Romulan
“You call those ears?!”
The Romulan Empire is introduced as an enemy of the monolingual United Federation of Planets in the first series of Star Trek. They run a militaristic society that combines elements of the Roman Empire, Prussia and Samurai Japan. The Romulans also have pointy ears like Vulcans, though this is only revealed to humans when communication channels get hacked.
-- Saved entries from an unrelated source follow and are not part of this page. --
{"compound": "Zr₂Nb₈ReAs", "space_group": "R3, No. 146", "method": "ML-DFT-r2SCAN", "optical reflectivity R at 633 nm [%]": 61.8}
{"compound": "W₂AlB₃", "space_group": "P4mm, No. 99", "method": "ML-DFT-r2SCAN", "optical reflectivity R at 633 nm [%]": 45.8}
{"compound": "Sr₂MnAu₃Sn₄", "space_group": "Amm2, No. 38", "method": "ML-DFT-r2SCAN", "optical reflectivity R at 633 nm [%]": 54.8}
{"compound": "VRu6Ga5", "space_group": "Immm", "method": "ML-DFT-r2SCAN", "optical reflectivity R at 633 nm [%]": 49.0}
{"compound": "NbFeTe₅", "space_group": "I222, No. 23", "method": "ML-r²SCAN+rVV10", "optical reflectivity R at 633 nm [%]": 43.4}
{"compound": "ScLaAl4", "space_group": "F-43m", "method": "ML-DFT-r2SCAN", "optical reflectivity R at 633 nm [%]": 62.4}
{"compound": "CaMn₃Si₂", "space_group": "P6/mmm, No. 191", "method": "ML-DFT-r2SCAN", "optical reflectivity R at 633 nm [%]": 49.0}
{"compound": "Ga₂MgZn₇", "space_group": "P4̄m2, No. 115", "method": "ML-DFT-r2SCAN", "optical reflectivity R at 633 nm [%]": 77.2}
{"compound": "WCuSi", "space_group": "Pnma, No. 62", "method": "ML-DFT-r2SCAN", "optical reflectivity R at 633 nm [%]": 49.5}
{"compound": "Sc₂IrCoIn₄", "space_group": "Amm2, No. 38", "method": "ML-DFT-r2SCAN", "optical reflectivity R at 633 nm [%]": 52.5}
{"compound": "NbMnW₂", "space_group": "P4/mmm, No. 123", "method": "ML-DFT-r2SCAN", "optical reflectivity R at 633 nm [%]": 61.2}
{"compound": "CaNi₆P₄", "space_group": "P6̄m2, No. 187", "method": "ML-DFT-r2SCAN", "optical reflectivity R at 633 nm [%]": 46.4}
{"compound": "HfZr₂Cu₃Al₃", "space_group": "Amm2, No. 38", "method": "ML-DFT-r2SCAN", "optical reflectivity R at 633 nm [%]": 55.3}
{"compound": "ZrTaCu2", "space_group": "Fm-3m", "method": "ML-DFT-r2SCAN", "optical reflectivity R at 633 nm [%]": 56.0}
{"compound": "Sc4BiGe2Se", "space_group": "P2/m", "method": "ML-DFT-r2SCAN", "optical reflectivity R at 633 nm [%]": 43.8}
{"compound": "Sc₂WCu", "space_group": "P4/mmm, No. 123", "method": "ML-DFT-r2SCAN", "optical reflectivity R at 633 nm [%]": 56.2}
{"compound": "Li₂LaCu₉", "space_group": "P4/mbm, No. 127", "method": "ML-DFT-r2SCAN", "optical reflectivity R at 633 nm [%]": 69.9}
{"compound": "Ba₁₀Hf₅Ni₁₂Ru₂Rh", "space_group": "Fm3̄, No. 202", "method": "ML-DFT-r2SCAN", "optical reflectivity R at 633 nm [%]": 50.3}
{"compound": "ScZr₃Zn₈", "space_group": "P3m1, No. 156", "method": "ML-DFT-r2SCAN", "optical reflectivity R at 633 nm [%]": 58.4}
{"compound": "LaYSb₆Rh₄", "space_group": "Cm, No. 8", "method": "ML-DFT-r2SCAN", "optical reflectivity R at 633 nm [%]": 51.0}
{"compound": "CaAuZn₂Al", "space_group": "Imm2, No. 44", "method": "ML-DFT-r2SCAN", "optical reflectivity R at 633 nm [%]": 73.3}
{"compound": "ZrBaPtZn", "space_group": "I4̄m2, No. 119", "method": "ML-DFT-r2SCAN", "optical reflectivity R at 633 nm [%]": 51.7}
{"compound": "Sc₂NiSi₃", "space_group": "Amm2, No. 38", "method": "ML-DFT-r2SCAN", "optical reflectivity R at 633 nm [%]": 52.9}
{"compound": "CaPt2Zn2", "space_group": "I4/mmm", "method": "ML-DFT-r2SCAN", "optical reflectivity R at 633 nm [%]": 60.1}
{"compound": "Zr3Co3Tl", "space_group": "Cmcm", "method": "ML-DFT-r2SCAN", "optical reflectivity R at 633 nm [%]": 56.5}
{"compound": "ZnZr₈N₄", "space_group": "I4/m, No. 87", "method": "ML-DFT-r2SCAN", "optical reflectivity R at 633 nm [%]": 50.8}
{"compound": "Fe₃ZrN", "space_group": "Pm3̄m, No. 221", "method": "ML-DFT-r2SCAN", "optical reflectivity R at 633 nm [%]": 51.5}
{"compound": "WMo₂Al", "space_group": "Fm3̄m, No. 225", "method": "ML-DFT-r2SCAN", "optical reflectivity R at 633 nm [%]": 54.7}
{"compound": "CoRu3", "space_group": "Pm-3m", "method": "ML-DFT-r2SCAN", "optical reflectivity R at 633 nm [%]": 77.3}
{"compound": "SY₄", "space_group": "C2/m, No. 12", "method": "ML-DFT-r2SCAN", "optical reflectivity R at 633 nm [%]": 49.4}
{"compound": "CaPt₅", "space_group": "P6/mmm, No. 191", "method": "ML-DFT-r2SCAN", "optical reflectivity R at 633 nm [%]": 66.6}
{"compound": "V₅Ti₂W", "space_group": "Pbam, No. 55", "method": "ML-DFT-r2SCAN", "optical reflectivity R at 633 nm [%]": 54.6}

The difference between the Romulans and the other great rival to Earth & Co., the Klingon Empire, is that the latter dress like Fu Manchu and are prone to grotesque overacting.[1] In contrast, the Romulans are more like Vulcans, tending to be logically cool and creative. However, when things go against them, the Romulans lash out and happily commit suicide rather than surrender.
Origins[edit]
Humanoids with pointy ears have been a regular sign of creatures that could pass for normal if they wore a long enough balaclava. Pointy ears are also supposed to be a sign of a higher intelligence. Romulans belong to this club, along with Elves, Fairies, Orcs and Vulcans.
Split with Vulcans[edit]
The planet Vulcan was once the home of the Romulans. However, one branch rejected the teachings of Surak, who wanted Vulcans to be self-righteous, pacifist brain boxes, hewing to the Stoic belief that you hide your emotions and blank out any 'irrational behavior', the way the British Empire was once run. Declaring this heretical hippy shit, these proto-Romulans moved away and founded their own galatic empire on the planets Romulus and Remus. The Remans ended up with the short straw and became the slaves/helots of the Romulan/Spartans.
War with humans[edit]
The Romulan imperial expansion ran into the United Federation of Planets in a time period set before the original Star Trek television series. This had been a bloody war so reliant on remote control that neither side actually saw what the others looked like. As the Vulcans were also unware that the Romulans looked like them, they neither realised they were related. This led to many humans believing the Vulcans were an 'enemy within' and could join the Romulans and destroy Earth.
Cloaking device[edit]
Romulan technology has produced a 'cloaking device' that makes their spaceships disappear. An invisible sheet is dropped on their ship and then it vanishes. It remains an advantage until Captain Kirk steals one whilst Spock keeps his Romulan officer engaged in other pursuits (heavy petting that never involves more than twiddling one another's thumbs). The Klingons also get their hands on the cloaking device, in a later deal whose terms are not clear.
A rhetorical device invented to put the 'fair' back in warfare is that Romulans have to disable the cloaking before they can fire weapons. A subsequent rhetorical device to give rise to another sequel is that the Klingons don't have to.
Real-life analog[edit]
For those who study the original Star Trek universe, the Romulans are effectively the Chinese. The mystery of how China operated politically and militarily is reflected in Romulan society, though the show did not predict China's explosion in exporting technology and toys. The Romulans, after all, never manufactured teddy bears at all.
Ultimate fate[edit]
Since the original TV series and subsequent film timelines, the Romulan planet is destined to be destroyed when their local star goes champagne supernova[2] on them. How many Romulans survived this by becoming 'undocumented aliens' on other planets isn't clear.